A transcription of pages 195-469,
Family Histories from the Verdigre Centennial Book
Thanks to the Verdigre Library and its volunteers for making this available.
 
The index below only includes the husband and wife for each family.
The maiden name for the wife is used if listed.
For other names, use the search on the Home Page.

Index's A-I, J-P, & Q-Z


JOHN AND MARIE [MASAT] SEDIVY

John Sedivy was born in 1825 and Marie (Masat) in 1827 in Senesnice, Bohemia. They were married in 1847. About 1862 the family emigrated to Canada and located in Quebec. Two years later they moved to Chicago. John was a professional tailor and made men’s suits. After living in Chicago for about four years, they traveled by rail to Sioux City, Iowa. There they purchased a team of oxen and traveled across the prairie to Niobrara, Nebraska, where they lived for a short time. They took up a homestead at Pischelville in Knox County in about 1871 and there they reared their family of three boys and three girls who lived at the respective places: Joseph, Lynch; Frank, Lynch; Annie (Bush), Lynch; Mary (Sukup), Verdigre; Frances (Soucek), Verdel; and John V., Pischelville.

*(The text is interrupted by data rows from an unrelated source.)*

Relaxed structures: SrCaHf2N4

Biaxial strain was applied to SrCaHf2N4 in the (001) plane. Positive strain is tensile. The atoms and the rest of the lattice relaxed, so that the only stress is the imposed one.

SrCaHf2N4 (P4mm), relaxed in r2SCAN:
{"group": "P4mm", "cell": {"a": 3.985, "c": 8.154}, "sites": [["Ca", "1b", 0.5, 0.5, 0.2903], ["Hf", "1a", 0, 0, 0.5651], ["Hf", "1b", 0.5, 0.5, 0.7566], ["N", "1a", 0, 0, 0.321], ["N", "1b", 0.5, 0.5, 0.0024], ["N", "2c", 0, 0.5, 0.6627], ["Sr", "1a", 0, 0, 0.0183]]}

SrCaHf2N4 (P4mm), relaxed in r2SCAN+D3(BJ):
{"group": "P4mm", "cell": {"a": 3.972, "c": 8.123}, "sites": [["Ca", "1b", 0.5, 0.5, 0.2908], ["Hf", "1a", 0, 0, 0.5647], ["Hf", "1b", 0.5, 0.5, 0.757], ["N", "1a", 0, 0, 0.3202], ["N", "1b", 0.5, 0.5, 0.0032], ["N", "2c", 0, 0.5, 0.6627], ["Sr", "1a", 0, 0, 0.0178]]}

SrCaHf2N4 (P4mm), -0.8% biaxial strain in the (001) plane, relaxed in r2SCAN:
{"group": "P4mm", "cell": {"a": 3.953, "c": 8.214}, "sites": [["Ca", "1b", 0.5, 0.5, 0.2896], ["Hf", "1a", 0, 0, 0.564], ["Hf", "1b", 0.5, 0.5, 0.7577], ["N", "1a", 0, 0, 0.321], ["N", "1b", 0.5, 0.5, 0.0022], ["N", "2c", 0, 0.5, 0.6625], ["Sr", "1a", 0, 0, 0.0195]]}

SrCaHf2N4 (P4mm), -0.8% biaxial strain in the (001) plane, relaxed in PBEsol:
{"group": "P4mm", "cell": {"a": 3.932, "c": 8.17}, "sites": [["Ca", "1b", 0.5, 0.5, 0.2901], ["Hf", "1a", 0, 0, 0.5638], ["Hf", "1b", 0.5, 0.5, 0.7578], ["N", "1a", 0, 0, 0.3196], ["N", "1b", 0.5, 0.5, 0.0035], ["N", "2c", 0, 0.5, 0.6624], ["Sr", "1a", 0, 0, 0.0193]]}

SrCaHf2N4 (P4mm), -0.8% biaxial strain in the (001) plane, relaxed in r2SCAN+D3(BJ):
{"group": "P4mm", "cell": {"a": 3.94, "c": 8.183}, "sites": [["Ca", "1b", 0.5, 0.5, 0.2901], ["Hf", "1a", 0, 0, 0.5636], ["Hf", "1b", 0.5, 0.5, 0.7581], ["N", "1a", 0, 0, 0.3202], ["N", "1b", 0.5, 0.5, 0.003], ["N", "2c", 0, 0.5, 0.6625], ["Sr", "1a", 0, 0, 0.0191]]}

SrCaHf2N4 (P4mm), +0.8% biaxial strain in the (001) plane, relaxed in r2SCAN:
{"group": "P4mm", "cell": {"a": 4.017, "c": 8.096}, "sites": [["Ca", "1b", 0.5, 0.5, 0.291], ["Hf", "1a", 0, 0, 0.5661], ["Hf", "1b", 0.5, 0.5, 0.7556], ["N", "1a", 0, 0, 0.321], ["N", "1b", 0.5, 0.5, 0.0025], ["N", "2c", 0, 0.5, 0.6629], ["Sr", "1a", 0, 0, 0.0171]]}

SrCaHf2N4 (P4mm), +0.8% biaxial strain in the (001) plane, relaxed in PBEsol:
{"group": "P4mm", "cell": {"a": 3.995, "c": 8.048}, "sites": [["Ca", "1b", 0.5, 0.5, 0.2916], ["Hf", "1a", 0, 0, 0.5661], ["Hf", "1b", 0.5, 0.5, 0.7555], ["N", "1a", 0, 0, 0.3196], ["N", "1b", 0.5, 0.5, 0.0037], ["N", "2c", 0, 0.5, 0.6627], ["Sr", "1a", 0, 0, 0.0169]]}

SrCaHf2N4 (P4mm), +0.8% biaxial strain in the (001) plane, relaxed in r2SCAN+D3(BJ):
{"group": "P4mm", "cell": {"a": 4.004, "c": 8.065}, "sites": [["Ca", "1b", 0.5, 0.5, 0.2916], ["Hf", "1a", 0, 0, 0.5658], ["Hf", "1b", 0.5, 0.5, 0.7559], ["N", "1a", 0, 0, 0.3202], ["N", "1b", 0.5, 0.5, 0.0033], ["N", "2c", 0, 0.5, 0.6628], ["Sr", "1a", 0, 0, 0.0166]]}

SrCaHf2N4 (P4mm), +1.6% biaxial strain in the (001) plane, relaxed in r2SCAN:
{"group": "P4mm", "cell": {"a": 4.049, "c": 8.041}, "sites": [["Ca", "1b", 0.5, 0.5, 0.2916], ["Hf", "1a", 0, 0, 0.5672], ["Hf", "1b", 0.5, 0.5, 0.7545], ["N", "1a", 0, 0, 0.321], ["N", "1b", 0.5, 0.5, 0.0026], ["N", "2c", 0, 0.5, 0.663], ["Sr", "1a", 0, 0, 0.016]]}

SrCaHf2N4 (P4mm), +1.6% biaxial strain in the (001) plane, relaxed in PBEsol:
{"group": "P4mm", "cell": {"a": 4.027, "c": 7.992}, "sites": [["Ca", "1b", 0.5, 0.5, 0.2924], ["Hf", "1a", 0, 0, 0.5673], ["Hf", "1b", 0.5, 0.5, 0.7544], ["N", "1a", 0, 0, 0.3197], ["N", "1b", 0.5, 0.5, 0.0038], ["N", "2c", 0, 0.5, 0.6629], ["Sr", "1a", 0, 0, 0.0158]]}

SrCaHf2N4 (P4mm), +1.6% biaxial strain in the (001) plane, relaxed in r2SCAN+D3(BJ):
{"group": "P4mm", "cell": {"a": 4.035, "c": 8.01}, "sites": [["Ca", "1b", 0.5, 0.5, 0.2923], ["Hf", "1a", 0, 0, 0.5668], ["Hf", "1b", 0.5, 0.5, 0.7548], ["N", "1a", 0, 0, 0.3202], ["N", "1b", 0.5, 0.5, 0.0033], ["N", "2c", 0, 0.5, 0.663], ["Sr", "1a", 0, 0, 0.0155]]}

SrCaHf2N4 (P4mm), +1.6% biaxial strain in the (001) plane, other dimensions held, relaxed in r2SCAN:
{"group": "P4mm", "cell": {"a": 4.049, "c": 8.154}, "sites": [["Ca", "1b", 0.5, 0.5, 0.2898], ["Hf", "1a", 0, 0, 0.567], ["Hf", "1b", 0.5, 0.5, 0.7548], ["N", "1a", 0, 0, 0.3226], ["N", "1b", 0.5, 0.5, 0.0009], ["N", "2c", 0, 0.5, 0.663], ["Sr", "1a", 0, 0, 0.0179]]}

SrCaHf2N4 (P4mm), +1.6% biaxial strain in the (001) plane, other dimensions held, relaxed in PBEsol:
{"group": "P4mm", "cell": {"a": 4.027, "c": 8.108}, "sites": [["Ca", "1b", 0.5, 0.5, 0.2903], ["Hf", "1a", 0, 0, 0.567], ["Hf", "1b", 0.5, 0.5, 0.7547], ["N", "1a", 0, 0, 0.3213], ["N", "1b", 0.5, 0.5, 0.0021], ["N", "2c", 0, 0.5, 0.6629], ["Sr", "1a", 0, 0, 0.0178]]}

SrCaHf2N4 (P4mm), +1.6% biaxial strain in the (001) plane, other dimensions held, relaxed in r2SCAN+D3(BJ):
{"group": "P4mm", "cell": {"a": 4.035, "c": 8.123}, "sites": [["Ca", "1b", 0.5, 0.5, 0.2904], ["Hf", "1a", 0, 0, 0.5666], ["Hf", "1b", 0.5, 0.5, 0.7551], ["N", "1a", 0, 0, 0.3218], ["N", "1b", 0.5, 0.5, 0.0017], ["N", "2c", 0, 0.5, 0.6629], ["Sr", "1a", 0, 0, 0.0175]]}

[pg 391 photo John and Marie Sedivy]

During their life on the prairie, they had many exciting experiences. While they were living in Niobrara, their home was destroyed by a prairie fire. One of their boys, Frank, was badly burned and scarred for life. On the homestead at Pischelville, there were narrow escapes of being scalped by Indians, the Poncas and the Sioux. Soldiers were stationed in the vicinity as protection to the settlers. One night the Indians took their milk cow and butchered her. They also took many of their food supplies. John would walk to Niobrara for supplies and one night he was late getting home. His oldest son, Joseph, went to meet him and was captured by a band of Indians who threatened to scalp him if he did not tell where the soldiers were staying, but the boy finally convinced the Indians in both their language and English that he did not know, and they freed him unharmed. On one of his other journeys from Niobrara with supplies in mid-winter, the wolves started to close in on John, and he took a stick, hit the frozen ice on the river, and it cracked like a gunshot, and the wolves ran away.

In 1873 the pioneers had a very severe Easter blizzard. In 1874 there was a severe grasshopper invasion and the grasshoppers ate everything in sight, nothing left. Much of the livelihood those days consisted of hunting and fishing.

John Sedivy died in 1895 at age 70, and Marie Sedivy died in 1915 at the age of 88. They are both buried in the family plot at the Pischelville Cemetery.